Patriotic Martyrs, by Jampel from HPeaks on Vimeo.

Tibetan singer Jampel has released a song and a video in tribute to Tibetan self-immolations, a form of radical political protest against Chinese rule.

The song, Patriotic Martyrs, is a tribute to 119 Tibetan monks and citizens who have set themselves on fire since 2009. The Tibet-watcher blog High Peaks Pure Earth explains that the lyrics contain "many references to fire and flames" as well as naming the first Tibetan person to burn himself to death in protest, Thupten Ngodup.

Ngodup, who set himself ablaze in April 1998 in New Delhi and died two days later, was mentioned in the last message of Lama Soepa who killed himself in 2012.

Sopea's message read: "To all the six million Tibetans - including those living in exile - I am grateful to Pawo Thupten Ngodup and all other Tibetan heroes who have sacrificed their lives for Tibet and for the reunification of the Tibetan people."

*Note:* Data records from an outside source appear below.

# Simulated properties of Cs5NaSb2O8, polymorph F2-1

The nominal charges in Cs5NaSb2O8 are Cs +1, Na +1, Sb +5 and O -2. A structure search gave the polymorphs and their orderings their names. “The learned potential” is the interatomic potential of that search. Our DFT code, like VASP, is a plane-wave DFT code. These logs supplement a report on the compound, whose other calculations supply the inputs that aren't derived here.

F2-1, an ordered state, as relaxed in r²SCAN+rVV10 with no U, in fractional coordinates:
P-1; a 10.633, b 10.986, c 14.468, α 106.0, β 104.9, γ 106.6
Cs 2i 0.703 0.701 0.133
Cs 2i 0.335 0.829 0.384
Cs 2i 0.465 0.674 0.869
Cs 2i 0.802 0.606 0.647
Cs 2i 0.179 0.675 0.626
Cs 2i 0.547 0.058 0.878
Cs 2i 0.933 0.441 0.120
Cs 2i 0.079 0.887 0.143
Cs 2i 0.764 0.965 0.395
Cs 2i 0.419 0.401 0.614
Na 2i 0.914 0.927 0.621
Na 2i 0.207 0.215 0.114
Sb 2i 0.555 0.814 0.631
Sb 2i 0.668 0.397 0.861
Sb 2i 0.835 0.075 0.121
Sb 2i 0.954 0.691 0.377
O 2i 0.498 0.258 0.759
O 2i 0.705 0.552 0.823
O 2i 0.812 0.328 0.866
O 2i 0.916 0.396 0.610
O 2i 0.984 0.157 0.660
O 2i 0.218 0.443 0.725
O 2i 0.435 0.630 0.549
O 2i 0.642 0.432 0.988
O 2i 0.926 0.750 0.504
O 2i 0.707 0.164 0.124
O 2i 0.981 0.174 0.087
O 2i 0.911 0.070 0.252
O 2i 0.443 0.919 0.641
O 2i 0.666 0.839 0.765
O 2i 0.678 0.877 0.564
O 2i 0.259 0.106 0.978
Cs has 4 to 8 O at 2.85–3.70 Å (uncounted ones from 3.45); Na has 4 O at 2.22–2.29 Å; Sb has 4 O at 1.88–1.89 Å.
By those neighbours, the Cs polyhedra share corners, edges and faces with one another and form a three-dimensional network; no two Na share an anion; no two Sb share an anion. All the bonds between cations and anions together form a three-dimensional network.

A calculation below may use another cell or other axes, or relax the structure again.

## Charges and bonding of Cs5NaSb2O8 in polymorph F2-1

It is one ordered structure, in space group P-1.

Bader's analysis divides space at the surfaces across which the electron density has no gradient, so that each nucleus has a basin. The basins were found in the density of all electrons, rebuilt from the projector-augmented waves, with the weights of Yu and Trinkle in critic2. The smooth valence density was then added up in them, since a grid can't resolve the cusps at the nuclei.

Beijing has often accused Tibetan spiritual leader the Dalai Lama of inciting the self-immolations.

The Chinese foreign ministry said: "Inciting self-immolations is the Dalai Lama's way of realising his separatist political scheme. It's the most cruel and inhumane criminal activity."

Tibet was occupied by Mao Zedong's forces in 1950. The Dalai Lama has been living in exile since a failed rebellion against Beijing rule in 1959.

In June, a rare visit to Tibet by the US ambassador to China, Gary Locke, sparked hope of a possible loosening of Beijing's control of the Himalayan region.

Locke urged local authorities to allow access to Tibet to foreign diplomats, journalists and tourists and underlined the "importance of preserving the Tibetan people's cultural heritage, including its unique linguistic, religious and cultural traditions".

Foreign media are banned from entering Tibet and Chinese police harass foreign journalists, according to Reporters Without Borders.

French journalist Cyril Payen of France 24 TV was harassed and threatened by Chinese diplomats after a documentary he made on Tibet was broadcast.

A report by New York-based Human Rights Watch slammed Beijing's mass relocation of millions of Tibetans to what have been called "new socialist villages". It regarded the forced relocations as "extensive rights violations".

More than two million Tibetans have been relocated in the Tibet Autonomous Region.

China's policy to "build a new socialist countryside" in the Tibetan areas was launched by former premier Wen Jiabao in 2006.

There has been speculation that the new president, Xi Jinping, whose father was close to the Dalai Lama, would soften policy on Tibet.